I couldn't say I'd recommend the Deftones' chest-beating skate-grunge either, although if you're keen on Rage Against the Machine or Henry Rollins, you might be interested to know that the tectonic 'Tones are the heaviest live band I've ever seen. And I'm not just referring to the fact that their guitarist looks like Giant Haystacks. Also, any artist who has been contracted to paint Hell's torments on a Venetian cathedral wall could do worse than to sit in the balcony at the Astoria and sketch the overheated mass of bodies squirming below.
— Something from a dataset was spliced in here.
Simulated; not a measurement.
{"formula": "Ba2CoRhGa6", "space_group": "R-3m", "property": "plasma frequency and Fermi velocity", "method": {"name": "r²SCAN", "program": "The DFT code and BoltzTraP2 26.3.1", "known_error": "In our tests on 28 metals, its plasma frequencies missed the measured ones by 13% in the median and were mostly too high, most of all in the magnets Fe and FeSn, at 1.7 and 2.6 times the measured."}, "notes": ["BoltzTraP2 interpolated the bands from 1051 irreducible k-points. The sums over the Fermi surface are at 300 K, without spin–orbit coupling. The plasma frequency is Drude's, unscreened. All electrons are taken to have one mean free path λ, which isn't calculated. Correlations that make electrons heavier are left out.", "These are the figures of the magnetic order that is given, and can change much with that order.", "The remaining notes are on the crystal's structure and ground state.", "r²SCAN puts the magnetic metals Cr, Fe and Co too low in energy beside many of their compounds, so one that has been made can seem unstable, most of all where that element is among its competing phases.", "r²SCAN can give a metal moments that are too large, or that the real one lacks, and can choose the wrong order."], "structure": {"cell": {"a": 6.459, "c": 17.547}, "sites": [["Ba", "6c", 0, 0, 0.2108], ["Co", "3a", 0, 0, 0], ["Rh", "3b", 0, 0, 0.5], ["Ga", "18h", 0.1429, 0.8571, 0.6107]], "relaxed_in": "r²SCAN", "starting_structure": "a calculated one from the Alexandria database"}, "values": {"plasma_frequency_eV": 1.98, "rms_fermi_velocity_1e5_m_per_s": 2.58, "resistivity_times_mean_free_path_1e-16_ohm_m2": 34.9, "lowest_plasma_frequency_eV": 1.93, "highest_plasma_frequency_eV": 2.06, "resistivity_times_mean_free_path_along_best_axis_1e-16_ohm_m2": 31.2, "resistivity_times_mean_free_path_along_worst_axis_1e-16_ohm_m2": 37.1}, "ground_state": {"method": "r²SCAN", "program": "dft", "energy_above_hull_meV_per_atom": 33, "magnetic_order": "antiferromagnetic"}, "notes_on_the_results": {"notes": ["The plasma frequency is 1.93 eV in the ab plane and 2.06 along c, with a root mean square of 1.98. On their own k-mesh, these sums have 0.47 states per eV and atom at the Fermi level.", "The resistivity times λ is 37.1 × 10⁻¹⁶ Ω m² in the ab plane and 31.2 along c, with a harmonic mean of 34.9."]}, "run_times": {"this_property": ["r²SCAN single point with band energies, 8 runs (20 atoms, 216 k-points, spin-polarised): from 58 s (bands at 144 k-points) to 2.9 min (bands at 525 k-points) on 16 vCPUs (AMD EPYC), summing to 16 min.", "BoltzTraP2, band interpolation and Boltzmann transport, 4 runs (20 atoms, 12 bands): from 4 s (63 irreducible k-points) to 7 s (1,051 irreducible k-points) on 4 vCPUs (Intel Xeon), summing to 21 s.", "Together these used 4.3 vCPU-hours."]}}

The best band of the night? Well, actually it wasn't a band at all; it was the troop of security men who faced the audience. As a breed, they are infamous for their stony-faced sadism, so it was a genuine joy to see how these bouncers clapped along lustily to the music, cooled the sizzling throng with water pistols, and incited some gleeful crowd-surfing with their come-and-have-a-go gestures and grins. More fun, more tough and more rock'n'roll than all of the evening's musicians put together.

If you went to Thursday's Brat show and saw the three bands supporting Super Furry Animals, you'd predict the return of shoegazing indie guitar bands: lovers of building-site couture, haters of any showmanlike communication with the audience, bearers of the kind of terrible names that only an indie band would go near.

Worst name of the evening, and indeed of all time, was Campag Velocet, this year's Stone Roses revivalists. They've got the funky drumbeat and the endless, albeit pleasant, guitar meanderings. What they don't have are the pop melodies, possibly because their singer opts for a Keith- from-the Prodigy manner of declamation. However, this style only really works if your head is adorned with spikes of hair and metal: a red sweatshirt and a centre parting are no substitute.

My favourites of the week's less-established acts were two Scottish bands on the Chemikal Underground label, Arab Strap and Mogwai. At first glance, neither sounds tempting: Mogwai are the indie Shadows, and Arab Strap's show centres on a young man sitting on a stool and mumbling sombre stories through his beard. However, Aidan Moffat's fag-ash-grey reminiscences of love, loss and hangovers in Falkirk are vividly Irvine Welsh-like (if only they could have been heard over the audience's chattering), and the band's flowing accompaniment tugs the heartstrings. Maybe I'm biased, though, as I've already proclaimed Arab Strap to be the next big thing. At the start of 1997. Can't win 'em all. Finally, Mogwai are tidal, atmospheric, hypnotic, unpretentious and entirely instrumental. And given how many of the bands above were let down by their singers, who can blame them?

New trends for '98? Well, having tabulated my observations of the 11 newish bands I saw this week, I can safely say that pop music over the next 12 months will be very loud, and will have no women in it whatsoever.